"The promotion of crony capitalism meant that public sector banks were indiscriminate in lending to favoured big corporates.
"The failure of private investment-led infrastructure development is now evident in the huge amount of NPAs (non-performing assets) owed by the big infrastructure companies like ESSAR, Jaypee, GMR, Reliance ADAG, Adani, Lanco and others," former CPI(M) general secretary Prakash Karat said.
"The whole direction of the banking sector under the neo-liberal regime needs to be reviewed," he said.
Maintaining that the loss of revenue sustained by the banks due to bad loans was eventually passed on to small loan takers, he said the government and the RBI "must give a direction to ensure that the big corporates who are the main borrowers repay the loans given by the public sector banks within a reasonable timeframe."
Referring to RBI's Financial Stability Report which stated that burden of bad loans has worsened in last six months, CPI(M) also sought to know what penal action will be taken against those corporate houses which do not repay loans.

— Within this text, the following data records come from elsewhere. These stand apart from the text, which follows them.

{"series": "Added O atoms in amorphous In–Ga–Zn oxides in which Zn is 1/2 of the cations", "what_changes": "how much of the rest is Ga, in place of In, and the rate of cooling where the members' names differ in it", "about": "These values are gathered from the members' own records, and the series may have further members that aren't given here. A pair of members is compared in the methods that have both. The methods disagree on it if two put it in opposite orders, each by more than any stated margin, and it's otherwise too close to tell if one is within that margin. Signs are counted likewise. A percentage is null where the mean size is within the margin. Agreement between methods doesn't show that they're right.", "quantities": [{"quantity": "the mean over sites of the level (0/−2) from the conduction edge, in eV", "methods_and_checks": ["Plane-wave PAW DFT in our DFT code, in periodic amorphous cells of about 72 metal atoms that a learned potential quenched and r²SCAN relaxed. r²SCAN found the structures, and the hybrids are single points there. DD-PBE0 has 1/ε∞ of exact exchange, and HISS is a double range-separated hybrid. Each site is an O that was chosen at random, apart from its cell's others. \"HSE06, relaxed\" is no single point, but has each structure converged again in HSE06. At each charge DFT relaxed starting structures about the site. Where a first round of those gave a form of the wanted sort, with an even number of electrons, a learned potential proposed more. The lowest form of that sort was taken, which needn't be the lowest in the cell. Where hops were searched, it then settled, step by step, into any lower minimum that it reaches, with its charge kept, over less than 0.2 eV or before any hop. The film wasn't annealed about it. At −2 the added O is an oxide ion like the rest, and is taken to be the one that is left over when all O are matched to the perfect film's sites by the least movement. At 0 two O are bonded, as a peroxide. The first starts lay within about 3.5 Å of the chosen O, and were followed wherever they relaxed to. The charge −1, which has one hole within 4.2 Å of the added O, was searched from their forms. A single hole counts as trapped if two atoms have at least 0.45 of its spin in r²SCAN, by Hirshfeld's moments. r²SCAN tends to spread a hole, and to distort the film too little about it. It may find none where a hybrid would, and the hybrids' single points may bind one too weakly. That, or a missed form, would make the correlation energy U too low. So a hole was also relaxed in HSE06 directly, with the metals pushed back from one O near the defect, and the spin set there. It began from r²SCAN's lowest minimum, or from the form with no hole, and r²SCAN's starts may include its result. In \"HSE06, relaxed\", levels and comparisons between sites take the lower of the two forms, unless that hole went over 4.2 Å away. Where it's over 0.1 eV the lower, those comparisons leave out the other methods' values that involve this charge, as a film's means always do. They leave out those values in every method where HSE06's hole didn't stay at the defect, and r²SCAN's lies over 0.2 eV above one that spread or went elsewhere. A formation energy has the Fermi level at the same method's conduction edge, counts O from ½O₂ at rest, and has Kumagai and Oba's correction for a charge's images. A level (q/q′) is the Fermi level at which those charges' lowest forms tie. Unless they say otherwise, levels are counted from the same method's conduction edge in the perfect cell, with its atoms at rest, so a positive one is in the band. The valence edge is that cell's highest filled level, and a level under it means that the holes would rather be in the band. Two charges' forms may lie at different places, and what is calculated from both then includes the energy of that move. A site that has no such form, as one that traps nothing, has no value. Two sites that lead to one form count once. The methods share their sites, so they can agree on a difference that is only the sites' scatter. At 30 sites of ten such defects in three compositions, r²SCAN's search was repeated with up to twice the starts and other random shakes. Of their 55 forms, 51 kept their energy within 0.05 eV. The other four differed by 0.3 to 0.5 eV (20 to 35% of r²SCAN's mean gap), two each way, so a search can miss a lower form. In cells four times as large, relaxed again in r²SCAN at the lower cutoff and with no new search, 55 formation energies moved by 0.13 eV, and 39 levels by 0.12 (root mean squares; both about 9% of that gap). Those of charged added O, of two holes and of two trapped electrons moved by up to 0.5. At the same structures, 16 r²SCAN levels differed in VASP by 0.04 eV, and 47 formation energies by 0.08 (root mean squares; 3 and 6% of that gap). From each method's conduction edge, 27 two-electron levels of added O, and of N, F or Cl in an O's place, lay on average 0.60 eV higher in r²SCAN than in the RPA with G₀W₀'s edge, and 0.42 higher in HSE06 (20 and 14% of G₀W₀'s gap). DD-PBE0's and HISS's differed from the RPA's by 2 and 4% of it (root mean squares). No energy or level of this defect in an amorphous film was compared with a measurement, so those and their trends with composition are unchecked. We found no sound measured energy of a peroxide of In, Ga or Zn. In crystals, the enthalpies of making Li₂O₂, SrO₂ and BaO₂ from their metals' oxides and O₂ were compared with measured ones, at 298 K and with r²SCAN's harmonic modes. HSE06's were too high by 0.29 eV for each added O (a root mean square; 49% of their size), which misses our bar of 0.2 eV, DD-PBE0's by 49%, HISS's by 41% and r²SCAN's by 27%. HSE06's changes between metals were off by 17% of the measured changes, within our bar of 50%. HSE06's gap of amorphous InGaZnO₄ is 21% under measured ones, and DD-PBE0's and HISS's are 8 to 9% over."], "members": [{"member": "In:Ga:Zn = 1:0:1, cooled at 10 K/ps", "note": "Over 14 of 14 sites, with a standard error of about 0.04.", "r²SCAN": -0.44, "HSE06": -0.56, "DD-PBE0": -0.86, "HISS": -0.97}, {"member": "In:Ga:Zn = 5:1:6, cooled at 10 K/ps", "note": "Over 14 of 14 sites, with a standard error of about 0.05.", "r²SCAN": -0.54, "HSE06": -0.69, "DD-PBE0": -1.02, "HISS": -1.11, "HSE06, relaxed": -0.73}, {"member": "In:Ga:Zn = 2:1:3, cooled at 10 K/ps", "note": "Over 14 of 14 sites, with a standard error of about 0.08.", "r²SCAN": -0.63, "HSE06": -0.75, "DD-PBE0": -1.09, "HISS": -1.14, "HSE06, relaxed": -0.78}, {"member": "In:Ga:Zn = 1:1:2, cooled at 30 K/ps", "note": "Over 15 of 16 sites, with a standard error of about 0.06.", "r²SCAN": -0.85, "HSE06": -1.03, "DD-PBE0": -1.46, "HISS": -1.44, "HSE06, relaxed": -1.06}], "agreement": {"margin": 0.11, "all methods": {"on_each_member's_sign": {"agree": 4, "disagree": 0}, "on_each_pair's_order": {"agree": 4, "disagree": 0, "too_close_to_tell": 2}}, "HSE06 against r²SCAN": {"on_each_member's_sign": {"agree": 4, "disagree": 0}, "on_each_pair's_order": {"agree": 4, "disagree": 0, "too_close_to_tell": 2}, "mean_difference": -0.143, "mean_absolute_difference_as_percent_of_the_mean_size": 23.2, "mean_absolute_difference_in_changes_between_members_as_percent_of_their_mean_size": 15.9}, "DD-PBE0 against r²SCAN": {"on_each_member's_sign": {"agree": 4, "disagree": 0}, "on_each_pair's_order": {"agree": 4, "disagree": 0, "too_close_to_tell": 2}, "mean_difference": -0.492, "mean_absolute_difference_as_percent_of_the_mean_size": 80.1, "mean_absolute_difference_in_changes_between_members_as_percent_of_their_mean_size": 44.7}, "HISS against r²SCAN": {"on_each_member's_sign": {"agree": 4, "disagree": 0}, "on_each_pair's_order": {"agree": 4, "disagree": 0, "too_close_to_tell": 2}, "mean_difference": -0.55, "mean_absolute_difference_as_percent_of_the_mean_size": 89.4, "mean_absolute_difference_in_changes_between_members_as_percent_of_their_mean_size": 21.2}, "HSE06, relaxed against r²SCAN": {"on_each_member's_sign": {"agree": 3, "disagree": 0}, "on_each_pair's_order": {"agree": 2, "disagree": 0, "too_close_to_tell": 1}, "mean_difference": -0.183, "mean_absolute_difference_as_percent_of_the_mean_size": 27.2, "mean_absolute_difference_in_changes_between_members_as_percent_of_their_mean_size": 19.4}}}, {"quantity": "the mean over sites of the level (0/−1) from the conduction edge, in eV", "methods_and_checks": ["Plane-wave PAW DFT in our DFT code, in periodic amorphous cells of about 72 metal atoms that a learned potential quenched and r²SCAN relaxed. r²SCAN found the structures, and the hybrids are single points there. DD-PBE0 has 1/ε∞ of exact exchange, and HISS is a double range-separated hybrid. Each site is an O that was chosen at random, apart from its cell's others. \"HSE06, relaxed\" is no single point, but has each structure converged again in HSE06. At each charge DFT relaxed starting structures about the site. Where a first round of those gave a form of the wanted sort, with an even number of electrons, a learned potential proposed more. The lowest form of that sort was taken, which needn't be the lowest in the cell. Where hops were searched, it then settled, step by step, into any lower minimum that it reaches, with its charge kept, over less than 0.2 eV or before any hop. The film wasn't annealed about it. At −2 the added O is an oxide ion like the rest, and is taken to be the one that is left over when all O are matched to the perfect film's sites by the least movement. At 0 two O are bonded, as a peroxide. The first starts lay within about 3.5 Å of the chosen O, and were followed wherever they relaxed to. The charge −1, which has one hole within 4.2 Å of the added O, was searched from their forms. A single hole counts as trapped if two atoms have at least 0.45 of its spin in r²SCAN, by Hirshfeld's moments. r²SCAN tends to spread a hole, and to distort the film too little about it. It may find none where a hybrid would, and the hybrids' single points may bind one too weakly. That, or a missed form, would make the correlation energy U too low. So a hole was also relaxed in HSE06 directly, with the metals pushed back from one O near the defect, and the spin set there. It began from r²SCAN's lowest minimum, or from the form with no hole, and r²SCAN's starts may include its result. In \"HSE06, relaxed\", levels and comparisons between sites take the lower of the two forms, unless that hole went over 4.2 Å away. Where it's over 0.1 eV the lower, those comparisons leave out the other methods' values that involve this charge, as a film's means always do. They leave out those values in every method where HSE06's hole didn't stay at the defect, and r²SCAN's lies over 0.2 eV above one that spread or went elsewhere. A formation energy has the Fermi level at the same method's conduction edge, counts O from ½O₂ at rest, and has Kumagai and Oba's correction for a charge's images. A level (q/q′) is the Fermi level at which those charges' lowest forms tie. Unless they say otherwise, levels are counted from the same method's conduction edge in the perfect cell, with its atoms at rest, so a positive one is in the band. The valence edge is that cell's highest filled level, and a level under it means that the holes would rather be in the band. Two charges' forms may lie at different places, and what is calculated from both then includes the energy of that move. A site that has no such form, as one that traps nothing, has no value. Two sites that lead to one form count once. The methods share their sites, so they can agree on a difference that is only the sites' scatter. At 30 sites of ten such defects in three compositions, r²SCAN's search was repeated with up to twice the starts and other random shakes. Of their 55 forms, 51 kept their energy within 0.05 eV. The other four differed by 0.3 to 0.5 eV (20 to 35% of r²SCAN's mean gap), two each way, so a search can miss a lower form. In cells four times as large, relaxed again in r²SCAN at the lower cutoff and with no new search, 55 formation energies moved by 0.13 eV, and 39 levels by 0.12 (root mean squares; both about 9% of that gap). Those of charged added O, of two holes and of two trapped electrons moved by up to 0.5. At the same structures, 16 r²SCAN levels differed in VASP by 0.04 eV, and 47 formation energies by 0.08 (root mean squares; 3 and 6% of that gap). From each method's conduction edge, 27 two-electron levels of added O, and of N, F or Cl in an O's place, lay on average 0.60 eV higher in r²SCAN than in the RPA with G₀W₀'s edge, and 0.42 higher in HSE06 (20 and 14% of G₀W₀'s gap). DD-PBE0's and HISS's differed from the RPA's by 2 and 4% of it (root mean squares). No energy or level of this defect in an amorphous film was compared with a measurement, so those and their trends with composition are unchecked. We found no sound measured energy of a peroxide of In, Ga or Zn. In crystals, the enthalpies of making Li₂O₂, SrO₂ and BaO₂ from their metals' oxides and O₂ were compared with measured ones, at 298 K and with r²SCAN's harmonic modes. HSE06's were too high by 0.29 eV for each added O (a root mean square; 49% of their size), which misses our bar of 0.2 eV, DD-PBE0's by 49%, HISS's by 41% and r²SCAN's by 27%. HSE06's changes between metals were off by 17% of the measured changes, within our bar of 50%. HSE06's gap of amorphous InGaZnO₄ is 21% under measured ones, and DD-PBE0's and HISS's are 8 to 9% over."], "members": [{"member": "In:Ga:Zn = 1:0:1, cooled at 10 K/ps", "note": "Over 11 of 14 sites, with a standard error of about 0.06. Those that have it needn't be typical.", "HSE06, relaxed": -0.23}, {"member": "In:Ga:Zn = 5:1:6, cooled at 10 K/ps", "note": "Over 14 of 14 sites, with a standard error of about 0.08.", "HSE06, relaxed": -0.3}, {"member": "In:Ga:Zn = 2:1:3, cooled at 10 K/ps", "note": "Over 14 of 14 sites, with a standard error of about 0.11.", "HSE06, relaxed": -0.35}, {"member": "In:Ga:Zn = 1:1:2, cooled at 30 K/ps", "note": "Over 16 of 16 sites, with a standard error of about 0.10.", "HSE06, relaxed": -0.65}]}, {"quantity": "the mean over sites of the level (−1/−2) from the conduction edge, in eV", "methods_and_checks": ["Plane-wave PAW DFT in our DFT code, in periodic amorphous cells of about 72 metal atoms that a learned potential quenched and r²SCAN relaxed. r²SCAN found the structures, and the hybrids are single points there. DD-PBE0 has 1/ε∞ of exact exchange, and HISS is a double 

-1.922", "O 2.389 1.977 -0.312", "O 0.119 2.424 1.327", "O 0.626 -1.774 -1.680", "H 1.331 -0.011 1.200", "H 1.742 -1.618 0.547", "H 0.503 -1.452 1.816", "H -1.346 1.411 -1.145", "H -0.975 0.298 -2.487", "H 0.341 1.162 -1.668", "H -1.777 -2.708 -1.215", "H -2.822 -1.509 -0.418", "H -1.845 -2.637 0.560", "H -3.844 -0.262 1.804", "H -2.517 1.079 3.345", "H -2.036 -1.288 3.042", "H 2.674 0.470 -1.345", "H -0.883 1.200 1.255", "H 3.581 -0.766 -1.599", "H -0.296 3.238 1.002", "H 2.422 2.718 -0.940", "H 3.171 2.103 0.249", "H 0.904 2.285 0.747", "H 1.500 -1.280 -1.836", "H 0.216 -1.908 -2.552"], "saddle 3": ["C 0.898 -0.973 0.909", "Si -0.435 -0.815 -0.394", "C -0.630 0.665 -1.518", "C -1.846 -2.029 -0.382", "O -1.488 0.383 1.162", "Si -2.504 -0.044 2.414", "O 2.791 -0.340 -1.918", "O 2.396 1.963 -0.329", "O 0.130 2.434 1.328", "O 0.645 -1.768 -1.683", "H 1.300 0.009 1.194", "H 1.732 -1.604 0.572", "H 0.466 -1.429 1.813", "H -1.363 1.391 -1.146", "H -0.967 0.309 -2.506", "H 0.332 1.178 -1.663", "H -1.804 -2.691 -1.261", "H -2.814 -1.504 -0.402", "H -1.818 -2.663 0.519", "H -3.853 -0.300 1.863", "H -2.543 1.077 3.382", "H -1.999 -1.272 3.072", "H 2.684 0.460 -1.350", "H -0.914 1.208 1.265", "H 3.586 -0.786 -1.585", "H -0.269 3.261 1.018", "H 2.435 2.705 -0.955", "H 3.174 2.087 0.238", "H 0.905 2.285 0.738", "H 1.526 -1.274 -1.835", "H 0.247 -1.925 -2.558"]}, "run_times": ["search by a learned potential (OrbMol-v2) plus a model of solvation (31 atoms): 955 s on 32 vCPUs (AMD EPYC).", "convergence of saddles, with the descents to their ends, by B3LYP-D4 in C-PCM water, in PySCF, 3 runs (31 atoms): 634 to 1,065 s each on 8 vCPUs (AMD EPYC, Intel Xeon).", "relaxation of the lowest candidates by B3LYP-D4 in C-PCM water, in PySCF, 4 runs (31 atoms): 53 to 551 s each on 8 vCPUs (AMD EPYC, Intel Xeon).", "vibrations by B3LYP-D4 in C-PCM water, in PySCF, 7 runs (18 to 31 atoms): 165 to 1,436 s each on 16 vCPUs (AMD EPYC, Intel Xeon).", "search by a learned potential (OrbMol-v2) plus a model of solvation, 3 runs (13 to 18 atoms): 20 to 310 s each on 16 vCPUs (AMD EPYC, Intel Xeon).", "relaxation of the lowest candidates by B3LYP-D4 in C-PCM water, in PySCF, 5 runs (3 to 18 atoms): 17 to 288 s each on 4 vCPUs (AMD EPYC).", "vibrations by B3LYP-D4 in C-PCM water, in PySCF, 4 runs (3 to 15 atoms): 7 to 264 s each on 4 vCPUs (AMD EPYC, Intel Xeon).", "search by a learned potential (OrbMol-v2) plus a model of solvation, 2 runs (3 to 6 atoms): 10 to 18 s each on 4 vCPUs (AMD EPYC).", "def2-TZVPD single points in PySCF, in four functionals in SMD water, and in ωB97M-V also in C-PCM and a vacuum, 11 runs (3 to 31 atoms): 18 to 1,058 s each on 4 vCPUs (AMD EPYC)."]}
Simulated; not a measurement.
{"formula": "ScZr4N5", "space_group": "I4/m", "property": "Bader charges", "method": {"name": "r²SCAN, with Bader's analysis of the density", "program": "our DFT code", "known_error": "In our tests on over 100 crystals, our DFT code's and VASP's mean charges of an element differed by 0.01 e in the median, and by about 0.3 e at most, in perchlorates, where our DFT code's match a calculation with all the electrons."}, "notes": ["A Bader charge is not an oxidation state: in a salt it's usually smaller, and in an alloy it also counts how the atoms share the space.", "Our own script averages the atoms' charges, and gives any maximum of the density on a bond between two like atoms of a non-metal or metalloid to those atoms.", "Electrons between the atoms, as in an electride, count as an atom's unless the density has a maximum there."], "values": {"mean_charges_e": {"Sc": 1.78, "Zr": 2.01, "N": -1.96}, "mean_basin_volumes_Å3": {"Sc": 8.8, "Zr": 11.4, "N": 12.9}}, "structure": {"cell": {"a": 7.218, "c": 4.571}, "sites": [["Sc", "2a", 0, 0, 0], ["Zr", "8h", 0.2009, 0.3976, 0], ["N", "2b", 0, 0, 0.5], ["N", "8h", 0.0977, 0.7024, 0]], "relaxed_in": "r²SCAN", "starting_structure": "a calculated one from the Alexandria database"}, "ground_state": {"method": "r²SCAN", "program": "our DFT code", "energy_above_hull_meV_per_atom": 5, "magnetic_order": "none"}, "run_times": {"this_property": ["Our DFT code, r²SCAN single point with Bader charges (10 atoms, 768 k-points): 21 s on 4 vCPUs (AMD EPYC)."]}}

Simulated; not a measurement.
{"formula": "ZnAl2Te2Se2", "space_group": "P1", "property": "relaxed structure and formation energy", "method": {"name": "r²SCAN+rVV10", "program": "dft", "known_error": "On compounds with a large volume per atom in our tests, it missed measured formation enthalpies by 0.06 eV per atom and volumes by 1.7% on average. Its competing phases and elements may have used any of our builds. Put on one zero, their energies agreed within 0.13 meV per atom in nine of ten, but about one magnetic run in fifty ended in another state."}, "notes": ["A learned potential took the relaxation's first steps, and DFT finished it. No distortion of lower symmetry was looked for, except any that an order of spins or orbitals brings, so the crystal may be unstable against one.", "The values with spin–orbit coupling rest on a further run, with no atom moved. All the others leave it out.", "The hull is built from a list of measured and predicted phases of these elements, in the same method. Most of those were relaxed by a learned potential and then loosely by DFT, which in a few left the potential's cell as it was.", "A label such as Al1 counts that element's sites, in the structure's order.", "The formation energy is relative to hcp Zn, fcc Al, trigonal Te and trigonal Se.", "Our list of phases has no other structure of this formula, so none was compared.", "The gap in r²SCAN+rVV10 is typically 20 to 30% too narrow, by our tests.", "With spin–orbit coupling a gap in r²SCAN+rVV10 is usually too narrow, so it needn't be nearer the real one than the gap without."], "values": {"formation_energy_eV_per_atom": -0.747, "energy_above_hull_meV_per_atom": 17, "cohesive_energy_eV_per_atom": 3.55, "band_gap_eV": 2.36, "gap_is_direct": false, "least_direct_gap_eV": 2.38, "density_g_per_cm3": 4.67, "volume_Å3_per_atom": 27.06, "magnetic_order": "none", "formation_energy_with_spin_orbit_eV_per_atom": -0.741, "band_gap_with_spin_orbit_eV": 2.24, "least_direct_gap_with_spin_orbit_eV": 2.24, "dimensions_of_bonding": 3, "is_polar": true, "nearest_neighbours_Å": {"Al–Se": 2.41, "Zn–Se": 2.48, "Al–Te": 2.61}, "neighbours": {"Zn": "2 Se at 2.48 Å and 2 Te at 2.63 and 2.64 Å [ZnSe₂Te₂ tetrahedron]", "Al1 and Al2": "2 Se at 2.41 Å and 2 Te at 2.61 to 2.62 Å [AlSe₂Te₂ tetrahedron, angles 102 to 115°]", "Te1 and Te2": "2 Al at 2.61 to 2.62 Å and 1 Zn at 2.63 to 2.64 Å", "Se1 and Se2": "2 Al at 2.41 Å and 1 Zn at 2.48 Å"}, "shortest_distances_of_other_pairs_Å": {"Zn–Al": 3.92, "Al–Al": 3.92}, "lowest_mixture_of_other_formulas": [{"formula": "ZnAl2Se4", "space_group": "I-4", "share_of_atoms": 0.5, "formation_energy_eV_per_atom": -0.976, "structure_is_from": "the Materials Project"}, {"formula": "ZnAl2Te4", "space_group": "I-4", "share_of_atoms": 0.5, "formation_energy_eV_per_atom": -0.552, "structure_is_from": "the Materials Project"}], "energy_above_that_mixture_meV_per_atom": 17}, "structure": {"cell": {"a": 5.733, "b": 5.808, "c": 6.93, "alpha": 113.56, "beta": 114.03, "gamma": 90.07}, "sites": [["Zn", "1a", 0, 0, 0], ["Al", "1a", 0.502, 0.4652, 0.0053], ["Al", "1a", 0.726, 0.2356, 0.5032], ["Te", "1a", 0.1307, 0.6093, 0.7305], ["Te", "1a", 0.8967, 0.8536, 0.275], ["Se", "1a", 0.3724, 0.3689, 0.259], ["Se", "1a", 0.6094, 0.1067, 0.7481]], "relaxed_in": "r²SCAN+rVV10", "before_relaxation": {"source": "a calculated one from the Open Quantum Materials Database", "space_group": "P1", "cell": {"a": 5.831, "b": 5.863, "c": 7.003, "alpha": 113.57, "beta": 114.27, "gamma": 90.04}, "sites": [["Zn", "1a", 0, 0, 0], ["Al", "1a", 0.5009, 0.4621, 0.0012], ["Al", "1a", 0.7286, 0.2342, 0.5009], ["Te", "1a", 0.1317, 0.6091, 0.727], ["Te", "1a", 0.8977, 0.8497, 0.2746], ["Se", "1a", 0.3747, 0.3706, 0.2585], ["Se", "1a", 0.6077, 0.1035, 0.7428]]}}, "notes_on_the_results": {"notes": ["Through its 2 Te and 2 Se, Zn shares corners with 8 Al. Through its 2 Te and 2 Se, each Al shares corners with 4 Zn and 4 Al (Al–Se/Te–Al 106 to 109°).", "No moments survive from a start with parallel spins.", "The band gap is indirect, from a point near k = (−0.01, 0.23, 0.11) to Γ. The least direct gap lies at Γ. Here k is in the reciprocal axes of the conventional cell."]}, "run_times": {"relaxation_and_ground_state": ["The learned potential PET-MAD, first guess at the structure, which DFT may not use (7 atoms): 14 s on 4 vCPUs (AMD EPYC).", "r²SCAN+rVV10 single point, 2 runs (7 atoms): 11 s (36 k-points) and 27 s (4×4×4 k-mesh, spin-polarised) on 4 vCPUs (AMD EPYC).", "r²SCAN+rVV10 single point (7 atoms, 240 k-points): 12 s on 16 vCPUs (AMD EPYC).", "r²SCAN+rVV10 relaxation (7 atoms, 4×4×4 k-mesh, 5 steps): 11 s on 16 vCPUs (AMD EPYC).", "r²SCAN+rVV10 single point with band energies (7 atoms, 4×4×4 k-mesh, bands at 196 k-points): 15 s on 16 vCPUs (AMD EPYC).", "r²SCAN+rVV10 single point with band energies, 2 runs (7 atoms, 4×4×4 k-mesh): 17 s (bands at 15 k-points) and 24 s (bands at 52 k-points) on 4 vCPUs (AMD EPYC).", "r²SCAN+rVV10+SOC single point with band energies, 2 runs (7 atoms, 36 k-points): 14 s (with a search for the band edges over many further k-points) and 15 s (bands at 10 k-points) on 16 vCPUs (AMD EPYC).", "Together these used 24 vCPU-minutes."]}}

The share of large borrowers of gross bad loans increased to 86.4 per cent and their share of total loans is 58 per cent in March 2016. According to one estimate, corporate debt worth Rs 6.7 lakh crore is facing the risk of default, he added.
"This plight of banking sector is a result of the neo-liberal push by UPA-II government and present Modi government to extend lending on generous terms to the private companies in infrastructure," Karat said.
"Recently, the Reserve Bank of India, under pressure, decided to publish the names of such willful defaulters. But the main issue is what penal measures will be taken to recover these loans through takeover and sale of the assets of these defaulters," he asked.
Stating the Narendra Modi government is giving a renewed push for privatisation, the CMI(M) leader said such moves will only "worsen the situation further".